Where Have You Gone, Howard Dean?

Howard Dean needs to save Kerry's behind, pronto. Stay with me on this.

Kerry goes up in the polls whenever he acts like Howard Dean (see his recent speech on the Iraq quagmire for an example). The problem: Kerry's not Dean, not by a long shot. He doesn't naturally speak from the heart - he likes to speak in an intellectually nuanced way about the issues of the day, but comes off sounding like that slightly pompous professor who regularly drops the fact that he's professor "Emmeritus" into his lectures.

Nuance is great when you're giving a major policy speech at a prestigious university *when you're president already*.

Campaigns are won by formulating your positions into easy to digest slogans organized around winning themes. They are won by keeping the rhetoric tight and focussed.

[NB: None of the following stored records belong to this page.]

{"formula": "β-Ga1.5Al0.5O3/β-Al0.75In0.5Ga0.75O3 heterojunction, strained to β-Al0.75In0.5Ga0.75O3 (010)", "xc": "an ML model of a dielectric-dependent hybrid+SOC", "remark": "this method failed a lab check", "ΔEc (β-Al0.75In0.5Ga0.75O3 relative to β-Al0.5Ga1.5O3) [eV]": -0.4}
{"formula": "β-AlGaO3/β-Al0.75In0.5Ga0.75O3 heterojunction, strained to β-AlIn0.25Ga0.75O3 (001)", "xc": "an ML model of a dielectric-dependent hybrid+SOC", "remark": "this method failed a lab check", "ΔEc (β-Al0.75In0.5Ga0.75O3 relative to β-AlGaO3) [eV]": -0.9}
{"formula": "β-Ga1.5Al0.5O3/β-AlGa0.5In0.5O3 heterojunction, strained to β-Al0.25Ga1.75O3 (010)", "xc": "an ML model of a dielectric-dependent hybrid+SOC", "remark": "this method failed a lab check", "ΔEc (β-AlIn0.5Ga0.5O3 relative to β-Al0.5Ga1.5O3) [eV]": -0.5}
{"formula": "β-Ga1.5Al0.5O3/β-In0.25Al0.75GaO3 heterojunction, strained to β-Al1.5In0.5O3 (001)", "xc": "an ML model of a dielectric-dependent hybrid+SOC", "remark": "this method failed a lab check", "ΔEc (β-Al0.75In0.25GaO3 relative to β-Al0.5Ga1.5O3) [eV]": 0.1}
{"formula": "KTaO3/LaAlO3 on LaAlO3(001)", "xc": "an ML model of a dielectric-dependent hybrid+SOC", "remark": "this method failed a lab check", "ΔEc (LaAlO3 relative to KTaO3) [eV]": 2.0}
{"formula": "K0.5Ag0.5Ta0.5Nb0.5O3/KNbO3 heterojunction, strained to SrSnO3 (001)", "xc": "an ML model of a dielectric-dependent hybrid+SOC", "remark": "this method failed a lab check", "ΔEc (KNbO3 relative to K0.5Ag0.5Ta0.5Nb0.5O3) [eV]": -0.3}
{"formula": "SrTi0.5Zr0.5O3/NaSbO3 heterojunction, strained to LaGa0.75Sc0.25O3 (001)", "xc": "an ML model of a dielectric-dependent hybrid+SOC", "remark": "this method failed a lab check", "ΔEc (NaSbO3 relative to SrZr0.5Ti0.5O3) [eV]": -2.1}
{"formula": "Pb0.5Sr0.5SnO3/PbZrO3 heterojunction, strained to SrHf0.75Ti0.25O3 (001)", "xc": "an ML model of a dielectric-dependent hybrid+SOC", "remark": "this method failed a lab check", "ΔEc (PbZrO3 relative to Sr0.5Pb0.5SnO3) [eV]": 0.5}
{"formula": "SrHfO3/SrGeO3 heterojunction, strained to PbHf0.25Ti0.75O3 (001)", "xc": "an ML model of a dielectric-dependent hybrid+SOC", "remark": "this method failed a lab check", "ΔEc (SrGeO3 relative to SrHfO3) [eV]": -3.6}
{"formula": "PbTiO3/Ba0.5Ca0.5SnO3 on Ba0.5Pb0.5ZrO3(001)", "xc": "an ML model of a dielectric-dependent hybrid+SOC", "remark": "this method failed a lab check", "ΔEc (Ba0.5Ca0.5SnO3 relative to PbTiO3) [eV]": -0.3}
{"formula": "β-Al0.75In0.5Ga0.75O3/β-Ga1.75Al0.25O3 heterojunction, strained to β-AlIn0.25Ga0.75O3 (010)", "xc": "an ML model of a dielectric-dependent hybrid+SOC", "remark": "this method failed a lab check", "ΔEc (β-Al0.25Ga1.75O3 relative to β-Al0.75In0.5Ga0.75O3) [eV]": 0.3}
{"formula": "Ba0.5Pb0.5Hf0.25Ge0.75O3/SrTi0.75Hf0.25O3 heterojunction, strained to GdScO3 (001)", "xc": "an ML model of a dielectric-dependent hybrid+SOC", "remark": "this method failed a lab check", "ΔEc (SrHf0.25Ti0.75O3 relative to Ba0.5Pb0.5Hf0.25Ge0.75O3) [eV]": -0.1}
{"formula": "BaTi0.75Hf0.25O3/KNbO3 heterojunction, strained to SrTiO3 (001)", "xc": "an ML model of a dielectric-dependent hybrid+SOC", "remark": "this method failed a lab check", "ΔEc (KNbO3 relative to BaHf0.25Ti0.75O3) [eV]": -0.6}
{"formula": "Sr0.5Pb0.5Ti0.75Ge0.25O3/SrTiO3 on SrTiO3(001)", "xc": "an ML model of a dielectric-dependent hybrid+SOC", "remark": "this method failed a lab check", "ΔEc (SrTiO3 relative to Sr0.5Pb0.5Ti0.75Ge0.25O3) [eV]": 0.0}
{"formula": "β-Al1.5In0.25Ga0.25O3/β-AlGa0.75In0.25O3 heterojunction, strained to β-AlGaO3 (010)", "xc": "an ML model of a dielectric-dependent hybrid+SOC", "remark": "this method failed a lab check", "ΔEc (β-AlIn0.25Ga0.75O3 relative to β-Al1.5In0.25Ga0.25O3) [eV]": -0.4}
{"formula": "β-Ga1.5Al0.5O3/β-Al0.75In0.5Ga0.75O3 heterojunction, strained to β-Al0.25Ga1.75O3 (−201)", "xc": "an ML model of a dielectric-dependent hybrid+SOC", "remark": "this method failed a lab check", "ΔEc (β-Al0.75In0.5Ga0.75O3 relative to β-Al0.5Ga1.5O3) [eV]": -0.2}
{"formula": "β-Al0.25In0.5Ga1.25O3/β-Al0.75In0.5Ga0.75O3 on β-In0.25Ga1.75O3(001)", "xc": "an ML model of a dielectric-dependent hybrid+SOC", "remark": "this method failed a lab check", "ΔEc (β-Al0.75In0.5Ga0.75O3 relative to β-Al0.25In0.5Ga1.25O3) [eV]": 0.2}
{"formula": "PbHfO3/KNbO3 heterojunction, strained to CaSnO3 (001)", "xc": "an ML model of a dielectric-dependent hybrid+SOC", "remark": "this method failed a lab check", "ΔEc (KNbO3 relative to PbHfO3) [eV]": -1.0}
{"formula": "β-Al0.5In0.25Ga1.25O3/β-Al1.25Ga0.75O3 on β-Al0.75Ga1.25O3(010)", "xc": "an ML model of a dielectric-dependent hybrid+SOC", "remark": "this method failed a lab check", "ΔEc (β-Al1.25Ga0.75O3 relative to β-Al0.5In0.25Ga1.25O3) [eV]": 1.2}
{"formula": "β-In0.25Ga1.75O3/β-Al0.75Ga1.25O3 on β-Al0.25Ga1.75O3(001)", "xc": "an ML model of a dielectric-dependent hybrid+SOC", "remark": "this method failed a lab check", "ΔEc (β-Al0.75Ga1.25O3 relative to β-In0.25Ga1.75O3) [eV]": 0.8}
{"formula": "YLu0.75Al0.25O3/NaTaO3 heterojunction, strained to SrSn0.25Ti0.75O3 (001)", "xc": "an ML model of a dielectric-dependent hybrid+SOC", "remark": "this method failed a lab check", "ΔEc (NaTaO3 relative to YAl0.25Lu0.75O3) [eV]": -2.6}
{"formula": "SrSn0.5Zr0.5O3/KTaO3 heterojunction, strained to PbSnO3 (001)", "xc": "an ML model of a dielectric-dependent hybrid+SOC", "remark": "this method failed a lab check", "ΔEc (KTaO3 relative to SrZr0.5Sn0.5O3) [eV]": -2.5}
{"formula": "β-AlGa0.5In0.5O3/β-Al0.25In0.5Ga1.25O3 heterojunction, strained to β-Ga2O3 (−201)", "xc": "an ML model of a dielectric-dependent hybrid+SOC", "remark": "this method failed a lab check", "ΔEc (β-Al0.25In0.5Ga1.25O3 relative to β-AlIn0.5Ga0.5O3) [eV]": -0.3}
{"formula": "PbSn0.25Zr0.75O3/BiScO3 heterojunction, strained to BaSnO3 (001)", "xc": "an ML model of a dielectric-dependent hybrid+SOC", "remark": "this method failed a lab check", "ΔEc (BiScO3 relative to PbZr0.75Sn0.25O3) [eV]": -0.1}
{"formula": "BaHf0.75Ti0.25O3/Ba0.5Ca0.5ZrO3 on Ba0.5Sr0.5HfO3(001)", "xc": "an ML model of a dielectric-dependent hybrid+SOC", "remark": "this method failed a lab check", "ΔEc (Ba0.5Ca0.5ZrO3 relative to BaHf0.75Ti0.25O3) [eV]": 0.9}
{"formula": "NaTaO3/PbGeO3 heterojunction, strained to Ca0.5Pb0.5Zr0.5Ge0.5O3 (001)", "xc": "an ML model of a dielectric-dependent hybrid+SOC", "remark": "this method failed a lab check", "ΔEc (PbGeO3 relative to NaTaO3) [eV]": -2.3}
{"formula": "LaSc0.5In0.5O3/SrZrO3 on KTa0.25Nb0.75O3(001)", "xc": "an ML model of a dielectric-dependent hybrid+SOC", "remark": "this method failed a lab check", "ΔEc (SrZrO3 relative to LaSc0.5In0.5O3) [eV]": -1.1}
{"formula": "β-In0.25Al0.75GaO3/β-Ga1.5In0.5O3 heterojunction, strained to β-Ga2O3 (001)", "xc": "an ML model of a dielectric-dependent hybrid+SOC", "remark": "this method failed a lab check", "ΔEc (β-In0.5Ga1.5O3 relative to β-Al0.75In0.25GaO3) [eV]": -0.8}
{"formula": "Pb0.5Sr0.5SnO3/Y0.5La0.5ScO3 heterojunction, strained to Ba0.5Sr0.5TiO3 (001)", "xc": "an ML model of a dielectric-dependent hybrid+SOC", "remark": "this method failed a lab check", "ΔEc (La0.5Y0.5ScO3 relative to Sr0.5Pb0.5SnO3) [eV]": 2.5}
{"formula": "β-In0.5Ga1.5O3/β-AlIn0.5Ga0.5O3 on β-Al0.25In0.25Ga1.5O3(001)", "xc": "an ML model of a dielectric-dependent hybrid+SOC", "remark": "this method failed a lab check", "ΔEc (β-AlIn0.5Ga0.5O3 relative to β-In0.5Ga1.5O3) [eV]": 0.4}
{"formula": "Sr0.5Ca0.5Hf0.75Sn0.25O3/Ba0.5Sr0.5Zr0.75Sn0.25O3 on BaZrO3(001)", "xc": "an ML model of a dielectric-dependent hybrid+SOC", "remark": "this method failed a lab check", "ΔEc (Ba0.5Sr0.5Zr0.75Sn0.25O3 relative to Sr0.5Ca0.5Hf0.75Sn0.25O3) [eV]": -0.4}
{"formula": "Bi0.5La0.5InO3/PbTiO3 heterojunction, strained to SrTiO3 (001)", "xc": "an ML model of a dielectric-dependent hybrid+SOC", "remark": "this method failed a lab check", "ΔEc (PbTiO3 relative to La0.5Bi0.5InO3) [eV]": -1.3}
# Surrogate-model predictions for materials that may not exist (not calculations)

Li8Au2Te5Br2Cl28 (P-1) / ML-HSE06 / estimated energy gap: 2.8 eV
amorphous Ge31Te45Se24 / ML-r2SCAN+D3 (remark: a learned potential made the glass) / estimated energy gap excluding band tails: 1.1 eV
Zr₂YLa₃Se₁₀ (P-1), point defect Laᵢ, optimal growth conditions for forming the defect / ML-r2SCAN with HSE06 band edges (remark: further charges may be stable) / midgap formation energy: 1.5 eV
monolayer BiOCl on IrO2(110) / ML-r2SCAN+rVV10 with HSE06 band edges (remark: this method failed a lab check) / n-SBH: 0.3 eV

1. triclinic IrVF$_6$ in P$\bar{1}$, No. 2: ML-r2SCAN+U and HSE06 static ε$_r$ 5.92
2. B2S3 in I41md: ML-r2SCAN and r2SCAN+rVV10 static ε$_r$ 6.29
3. orthorhombic Cu$_2$Si$_2$O$_5$ in Aea2, No. 41: ML-r2SCAN+U and HSE06 static ε$_r$ 4.85
4. monoclinic Bi$_2$(SO$_3$)$_2$(SO$_4$) in C2/c, No. 15: ML-r2SCANh static ε$_r$ 17.8
5. monoclinic KC$_2$N$_7$O$_6$ in P2/c, No. 13: ML-r2SCAN static ε$_r$ 4.40
6. orthorhombic Ag$_2$CdSiTe$_2$S$_2$ in Fmm2, No. 42: ML-r2SCAN and r2SCAN+rVV10 static ε$_r$ 10.9
7. rhombohedral Ca$_2$NI in R$\bar{3}$m, No. 166: ML-r2SCAN and r2SCAN+rVV10 static ε$_r$ 12.9
8. Y16NiW7O48 in P1: ML-r2SCANh static ε$_r$ 19.1
9. Ba2ScWO6 in C2/m: ML-r2SCAN+U and HSE06 static ε$_r$ 29.5
10. tetragonal CuAlTe$_2$ in I$\bar{4}$2d, No. 122: ML-r2SCAN and r2SCAN+rVV10 static ε$_r$ 9.9
11. monoclinic Cu$_2$Ti$_3$O$_8$ in C2/m, No. 12: ML-r2SCAN static ε$_r$ 50.3
12. Sr3CrN4 in C2/c: ML-r2SCAN static ε$_r$ 15.4
13. triclinic Ag$_2$BeGeS$_4$ in P$\bar{1}$, No. 2: ML-r2SCAN static ε$_r$ 9.2
14. rhombohedral Mg$_2$MnHfO$_6$ in R3, No. 146: ML-r2SCAN+U static ε$_r$ 16.7
15. triclinic CWO$_5$ in P$\bar{1}$, No. 2: ML-HSE06 static ε$_r$ 13.7
16. orthorhombic Zn$_2$TiO$_4$ in Cmmm, No. 65: ML-r2SCAN static ε$_r$ 43.6
17. Ag2ScSbO5 in I4/mmm: ML-r2SCAN and r2SCAN+rVV10 static ε$_r$ 17.4
18. monoclinic SnSiS$_3$ in P2$_1$/c, No. 14: ML-r2SCAN and r2SCAN+rVV10 static ε$_r$ 19.0
19. cubic Sr$_7$CdO$_8$ in Fm$\bar{3}$m, No. 225: ML-r2SCAN static ε$_r$ 19.6
20. tetragonal Ba$_3$Ge$_2$O$_7$ in I4/mmm, No. 139: ML-r2SCANh static ε$_r$ 20.2
21. Ta2Mo4O17 in P-1: ML-r2SCAN static ε$_r$ 31.7
22. K3As in P63/mmc: ML-r2SCAN and r2SCAN+rVV10 static ε$_r$ 11.7
23. Ca2TiB2O7 in P-421m: ML-r2SCAN static ε$_r$ 11.7
24. cubic Mg$_3$MnSe$_4$ in P$\bar{4}$3m, No. 215: ML-r2SCAN and r2SCAN+rVV10 static ε$_r$ 6.9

Estimates, from a fitted model

Columns: ML-estimated thermal conductivity [W/(m K)]; ML-estimated θ_D [kelvin]; ML-estimated formation enthalpy [eV atom⁻¹]
CuWBiCl2 = 1.30 156 -0.48
Cs2As2S6 = 0.99 148 -0.66
CuBr0.1Cl0.9 (F-43m) = 0.58 182 -0.68
Al0.68B0.32N = 20.9 1028 -1.45
ZnSnS0.1P1.9 = 5.1 355 -0.32
Cu0.45Ag0.45Rb0.05InTe2 (I-42d) = 1.31 171 -0.33
ZrAsIr (F-43m) = 6.9 304 -1.05
NaHSe = 2.32 204 -0.70
Mg3Mo2O7 = 6.2 556 -2.55
Ge(PbSe2)2 (P21/c) = 0.497 155 -0.43
KY(MoO4)2 = 3.06 321 -2.54
NaAgTe (Pnma) = 0.54 172 -0.60
TiRuSn = 5.5 321 -0.50
CeSm3S6 = 1.16 286 -2.35
Ge3NiP4 = 8.5 436 -0.22
SrZnGe = 2.79 294 -0.53
KZnGe = 6.4 247 -0.22
RbCd2Cl5 = 0.78 167 -1.58
Sc4AsO3 = 10.0 536 -2.81
DyYNi = 5.9 202 -0.32
Be0.08Zn0.92Se = 6.0 282 -0.87
LiGeNi = 28.6 327 -0.39
Cs2NaBiBr6 = 0.309 136 -1.51
ZnSiSbAs3 = 2.64 281 -0.13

ML-DFT-r2SCAN gives TaPtC in Cm, No. 8 a modulus of rigidity (G) of 99 GPa.

ML-r²SCAN with HSE06 band edges predicts that O_Te in LuAuTeO in P2₁/c, No. 14 (in the growth that favours it most) (remark: further charges may be stable) has a formation energy (E_F = E_g/2) of 2.2 eV.

ML-r²SCAN+rVV10 with HSE06 band edges predicts that cubic TiN(100) on tetragonal BaHfN₂(001) (remark: this method failed a lab check) has an electron barrier height of 0.4 eV.

ML-HSE06+SOC gives the Ga₀.₅₆₂₅In₀.₄₃₇₅As/InP₀.₃₇₅As₀.₆₂₅ interface, (110) orientation, at the in-plane lattice constant of InP (remark: this method failed a lab check) a valence-band offset (In₀.₄₃₇₅Ga₀.₅₆₂₅As minus InAs₀.₆₂₅P₀.₃₇₅) of 0.0 eV.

At the ML-r2SCAN+U level, the (11-20) surface of SrPdF6 [R-3m] (from the bulk band edges) shows an E_vac − E_VBM of 9.48 eV.
At the ML-HSE06 hybrid DFT level, a N substitutional on O in Zn3O(SO4)2 [P2_1/m] (remark: further charges may be stable) shows a transition level ε(1-/0) measured from the VBM of 1.78 eV.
Crystal	Space group	System	Theory	Defect formation energy [eV]
tetragonal ScIn3S6 (scandium indium sulfide)	No. 141	neutral In vacancy (V_In), under indium-rich conditions	ML-r²SCAN	4.2
tetragonal intermetallic TiCoIr2	No. 123	neutral Co vacancy (V_Co), under cobalt-rich conditions	ML-r²SCAN	2.1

Output of a DFT surrogate for possibly hypothetical materials (not first-principles results).

Mg10Ir3Ru2O20 (space group #164) by ML-r²SCAN → energy width of the spin-wave spectrum 134 meV
TmPt4P2 (space group #136) by ML-r²SCAN → total DOS at the Fermi energy 0.47 per eV per atom
CsNa2LaSnTe2S2 (space group #2) by ML-r²SCAN+SOC → bandgap (r2SCAN, SOC included) 1.7 eV
R-3 MgTiO3(0001) on Fd-3m Ge(111) by ML-r²SCAN+rVV10 → shortest interatomic distance across the interface 2.1 Å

Predictions of a model fitted to DFT (not simulated directly):

Calculations on the (10-11) surface plane of FeTe2RuWC in R-3m with ML-r2SCAN+rVV10 yield an E_vac − E_F of 4.65 eV.
Calculations on a vacant copper site in lithium copper tantalum sulfide Li2CuTaS4 in P-42m with ML-r2SCAN+rVV10 with HSE06 band edges (remark: further charges may be stable) yield an acceptor level (0/-) above E_v of 0.84 eV.
Calculations on BaSr2Ga33Au3 in P-4m2 with ML-r2SCAN yield an incompressibility of 65 GPa.
With ML-r2SCAN+rVV10, we obtain for the TaAsCl2 homobilayer (remark: this method failed a lab check) a work of adhesion (W_ad) of 0.235 J/m².
With ML-r2SCAN+rVV10, we obtain for glassy Si0.58Ta0.26Zr0.16O1.68N0.3 (remark: a learned potential made the glass) a density of 4.44 g cm⁻³.
Calculations on La2RhGa5 in Cmcm with ML-r2SCAN yield an incompressibility of 82 GPa.
Calculations on PdH in contact with Ge(111) with ML-r2SCAN yield an interfacial energy of -0.40 J/m².
With ML-HSE06, we obtain for an antimony substitutional on nitrogen in calcium gallium nitride Ca6GaN5 in P6_3/mcm (remark: further charges may be stable) an acceptor level (0/-) above E_v of 1.78 eV.
With ML-r2SCAN+rVV10, we obtain for glassy Na21N79 (at.%, mass density 3.274 g cm⁻³) (remark: a learned potential made the glass) an E-modulus of 310 GPa.
With ML-r2SCAN, we obtain for In5Al3 in P63/mcm (remark: without LO-TO splitting) a highest-frequency Γ mode without LO–TO splitting of 257 cm-1.
With ML-r2SCAN, we obtain for the calcium dysprosium scandium oxide Ca21Dy2Sc6O33 in Cmcm (absolute temperature 300 K) a κ_lat without phonon-isotope scattering of 6.5 W/(m·K).
With an ML model of a learned potential, we obtain for glassy Ge26Te11Se38S25 (at.%) a density of 3.64 g cm⁻³.
With an ML model of a dielectric-dependent hybrid+SOC, we obtain for PbTiO3/CaZrO3 on CaTiO3(001) (remark: this method failed a lab check) a hole barrier from PbTiO3 into CaZrO3 of 1.60 eV.
Calculations on cubic ScF3(110) on cubic CaSe(100) with ML-r2SCAN+rVV10 (remark: this method failed a lab check) yield an ideal work of separation (W_sep) of 0.73 J/m².
With ML-HSE06+SOC, we obtain for In0.0625Al0.9375As/In0.1875Al0.0625Ga0.75As0.75Sb0.25 on GaAs(001) (remark: this method failed a lab check) a hole barrier from In0.0625Al0.9375As into In0.1875Al0.0625Ga0.75As0.75Sb0.25 of -0.94 eV.
Calculations on a neutral O vacancy in Lu4Cu4O9 in P21/m (O-rich) with ML-r2SCAN yield a formation energy E_f of 3.10 eV.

Predictions of a model fitted to DFT for real and hypothetical materials (not calculations):

[ML-r2SCAN and r2SCAN+rVV10] CsScZnTe3 (Cmcm): total (electronic + ionic) dielectric constant = 14.0
[ML-r2SCAN] Sr2ScAsO6 (Fm-3m): total (electronic + ionic) dielectric constant = 21.1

Compound & Space group & Method & Estimated E$_{g}$ [eV] \\
\hline
tetragonal Ti$_{2}$Zr$_{2}$ZnCa$_{3}$O$_{12}$ & P4$_{2}$, tetragonal & ML-HSE06 & 4.39 \\
tetragonal Ca$_{3}$GeSe$_{4}$ & I4/mmm, tetragonal & ML-HSE06 & 1.70 \\
orthorhombic ThHfCsS$_{3}$ & Cmcm, orthorhombic & ML-HSE06 & 0.00 \\
orthorhombic Cu$_{12}$Li$_{2}$GeS$_{9}$ & Pmn2$_{1}$, orthorhombic & ML-HSE06 & 1.64 \\
triclinic C$_{10}$H$_{14}$CdN$_{4}$O$_{4}$ & P-1, triclinic & ML-HSE06 & 5.23 \\
triclinic PbAg$_{2}$Cd$_{8}$S$_{10}$ & P1, triclinic & ML-HSE06 & 1.74 \\
cubic ordered AlAs$_{0.25}$P$_{0.75}$ & P-43m, cubic & ML-G0W0 with spin-orbit coupling & 2.35 \\
triclinic C$_{12}$H$_{10}$CoN$_{4}$O$_{6}$V$_{2}$ & P-1, triclinic & ML-HSE06 & 3.09 \\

Consider this, which I just made up on the spot. "This president's mismanagement of the economy has cost a million jobs so far. If a million more of you want to lose your jobs, by all means vote for the incumbent. If you'd rather just one more guy lose his job, the guy in the white house who did this to you, well, you know how to vote then." See? Simple, memorable lines: "the guy who did this to you" is a line that speaks directly to the voter who either lost his job, or is afraid of losing his job (about 90% of the population?) and shows that you feel his pain, and are not afraid to name names in order to stick up for him. "The president's mismanagement..." assumes as fact what the cause of the listener's problem is, and then the solution is offered: "Send that jerk packing!"

Dean has a gift for this sort of thing: that's why the Republicans were running ads against him in the primaries (remember the "latte-sipping, birkenstocks-wearing" attack ad run in Iowa before the caucuses? That was financed by a Republican group.) They lived in terror that he would get the nomination and run against Bush in the General Election.